The New Complete Book of Food

(Kiana) #1


Avoid: Withered or dry beans; they have been exposed to air, heat, or sunlight and are low
in vitamin A.


Storing This Food


Wrap green beans and wax beans in a plastic bag and store them in the refrigerator to protect
their vitamins and keep them from drying out.


Preparing This Food


Green beans were once better known as string beans because of the “string” running down
the back of the bean.

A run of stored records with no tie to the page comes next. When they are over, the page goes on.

Simulation summary

PBEsol (partly with r2SCAN force constants) + T-matrix and Boltzmann transport run on zinc-blende InP (F-43m), Ru on In's site, charge +1, no free-carrier scattering, 1e20 defects/cm³ (remark: the same calculation in r2SCAN missed its lab check on dopants that give free carriers; the defect's scattering is probably a little low; from a small supercell, whose images affect the defect strongly) finished: average inverse phonon lifetime due to defects at 0.5 THz = 0.019 ns⁻¹, average inverse phonon lifetime due to defects at 1 THz = 0.80 ns⁻¹, average inverse phonon lifetime due to defects at 1.5 THz = 16 ns⁻¹, average inverse phonon lifetime due to defects at 2 THz = 51 ns⁻¹, average inverse phonon lifetime due to defects at 3 THz = 11 ns⁻¹
HSE06 (partly with r2SCAN force constants) + T-matrix and Boltzmann transport run on β-Ga2O3, Sn on the Ga site (SnGa), octahedral Ga site, charge +1, no free-carrier scattering, 1e20 defects/cm³ (remark: the same calculation in r2SCAN missed its lab check on dopants that give free carriers; the defect's scattering is probably a little low) finished: average inverse phonon lifetime due to defects at 1.5 THz = 0.49 ns⁻¹, average inverse phonon lifetime due to defects at 2 THz = 2.3 ns⁻¹, average inverse phonon lifetime due to defects at 3 THz = 13 ns⁻¹, average inverse phonon lifetime due to defects at 4 THz = 38 ns⁻¹, average inverse phonon lifetime due to defects at 6 THz = 24 ns⁻¹
PBEsol (partly with r2SCAN force constants) + T-matrix and Boltzmann transport run on diamond (C), V_C, charge +2, no free-carrier scattering, 1e20 defects/cm³ (remark: the same calculation in r2SCAN missed its lab check on dopants that give free carriers; from a small supercell, whose images affect the defect strongly; a lower structure may have been missed; this charge state may not be the stable one) finished: average inverse phonon lifetime due to defects at 4 THz = 0.70 ns⁻¹, average inverse phonon lifetime due to defects at 6 THz = 3.8 ns⁻¹, average inverse phonon lifetime due to defects at 8 THz = 14 ns⁻¹, average inverse phonon lifetime due to defects at 12 THz = 110 ns⁻¹, average inverse phonon lifetime due to defects at 16 THz = 220 ns⁻¹, average inverse phonon lifetime due to defects at 24 THz = 140 ns⁻¹
PBEsol (partly with r2SCAN force constants) + T-matrix and Boltzmann transport run on c-BAs, F on the As site (FAs), charge +1, 1 unpaired electron, F relaxed off the site, no free-carrier scattering, 1e20 defects/cm³ (remark: the same calculation in r2SCAN missed its lab check on dopants that give free carriers; leaves out scattering by the defect's spin or reorientation; from a small supercell, whose images affect the defect strongly) finished: average inverse phonon lifetime due to defects at 1.5 THz = 2.3 ns⁻¹, average inverse phonon lifetime due to defects at 2 THz = 8.9 ns⁻¹, average inverse phonon lifetime due to defects at 3 THz = 110 ns⁻¹, average inverse phonon lifetime due to defects at 4 THz = 140 ns⁻¹, average inverse phonon lifetime due to defects at 6 THz = 100 ns⁻¹, average inverse phonon lifetime due to defects at 8 THz = 91 ns⁻¹
HSE06 (partly with r2SCAN force constants) + T-matrix and Boltzmann transport run on ZnInGaO4 (R3m, #160), Cr on the Ga site (CrGa), ordered model, charge +1, 2 unpaired electrons, no free-carrier scattering, 1e20 defects/cm³ (remark: the same calculation in r2SCAN missed its lab check on dopants that give free carriers; the defect's scattering is probably a little low; leaves out scattering by the defect's spin or reorientation; the real, disordered material conducts heat much less well) finished: average inverse phonon lifetime due to defects at 0.5 THz = 0.0052 ns⁻¹, average inverse phonon lifetime due to defects at 1 THz = 0.066 ns⁻¹, average inverse phonon lifetime due to defects at 1.5 THz = 0.29 ns⁻¹, average inverse phonon lifetime due to defects at 2 THz = 1.0 ns⁻¹, average inverse phonon lifetime due to defects at 3 THz = 19 ns⁻¹, average inverse phonon lifetime due to defects at 4 THz = 9.1 ns⁻¹
HSE06 (partly with r2SCAN force constants) + T-matrix and Boltzmann transport run on 4H-SiC, O on the C site (OC), 4H polytype, hexagonal (h) C site, charge +2, no free-carrier scattering, 1e20 defects/cm³ (remark: the same calculation in r2SCAN missed its lab check on dopants that give free carriers; the defect's scattering is probably a little low) finished: average inverse phonon lifetime due to defects at 2 THz = 0.15 ns⁻¹, average inverse phonon lifetime due to defects at 3 THz = 1.0 ns⁻¹, average inverse phonon lifetime due to defects at 4 THz = 5.4 ns⁻¹, average inverse phonon lifetime due to defects at 6 THz = 200 ns⁻¹, average inverse phonon lifetime due to defects at 8 THz = 51 ns⁻¹, average inverse phonon lifetime due to defects at 12 THz = 63 ns⁻¹
PBEsol (partly with r2SCAN force constants) + T-matrix and Boltzmann transport run on beta-Si3N4, Sb on the Si site (SbSi), charge -1, Sb relaxed off the site, like an interstitial beside a vacancy, no free-carrier scattering, 1e20 defects/cm³ (remark: the same calculation in r2SCAN missed its lab check on dopants that give free carriers; the defect's scattering is probably a little low; this method makes the pure crystal's conductivity far too high) finished: average inverse phonon lifetime due to defects at 2 THz = 5.1 ns⁻¹, average inverse phonon lifetime due to defects at 3 THz = 200 ns⁻¹, average inverse phonon lifetime due to defects at 4 THz = 130 ns⁻¹, average inverse phonon lifetime due to defects at 6 THz = 150 ns⁻¹, average inverse phonon lifetime due to defects at 8 THz = 190 ns⁻¹, average inverse phonon lifetime due to defects at 12 THz = 150 ns⁻¹
PBEsol (partly with r2SCAN force constants) + T-matrix and Boltzmann transport run on zinc-blende AlP (F-43m, #216), N on the P site (NP), neutral, 1e20 defects/cm³ (remark: the same calculation in r2SCAN missed its lab check) finished: average inverse phonon lifetime due to defects at 1 THz = 0.033 ns⁻¹, average inverse phonon lifetime due to defects at 1.5 THz = 0.25 ns⁻¹, average inverse phonon lifetime due to defects at 2 THz = 1.3 ns⁻¹, average inverse phonon lifetime due to defects at 3 THz = 14 ns⁻¹, average inverse phonon lifetime due to defects at 4 THz = 58 ns⁻¹, average inverse phonon lifetime due to defects at 6 THz = 170 ns⁻¹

Today, that string has been bred out of most green beans, but you may
still find it in wax beans and in haricots verts, the true French green beans.
To prepare green beans and wax beans, wash them under cool running water, pick off
odd leaves or stems, snip off the ends, pull the string off wax beans or haricots verts, and slice
or sliver the beans.


What Happens When You Cook This Food


Cooking reduces the amount of vitamin C in green beans and wax beans but does not affect
the vitamin A, which is insoluble in water and stable at normal cooking temperatures.
Green beans will change color when you cook them. Chlorophyll, the pigment that
makes green vegetables green, is sensitive to acids. When you heat green beans, the chloro-
phyll in the beans will react chemically with acids in the vegetable or in the cooking water,
forming pheophytin, which is brown. The pheophytin makes the beans look olive-drab.
To keep green beans green, you have to keep the chlorophyll from reacting with acids.
One way to do this is to cook the beans in a large quantity of water (which will dilute the
acids), but this increases the loss of vitamin C. A second alternative is to leave the lid off
the pot so that the volatile acids can float off into the air. The best way may be to steam
or microwave the green beans very quickly in very little water so that they hold onto their
vitamin C and cook so fast that there is no time for the chlorophyll to react with the acids.


How Other Kinds of Processing Affect This Food


Canning and freezing. Commercially frozen green beans and wax beans have virtually the
same nutritional value as fresh beans. Canned beans, however, usually have added salt that
turns the naturally low-sodium beans into a high-sodium food. Canned green beans and
wax beans have less vitamin C than fresh beans.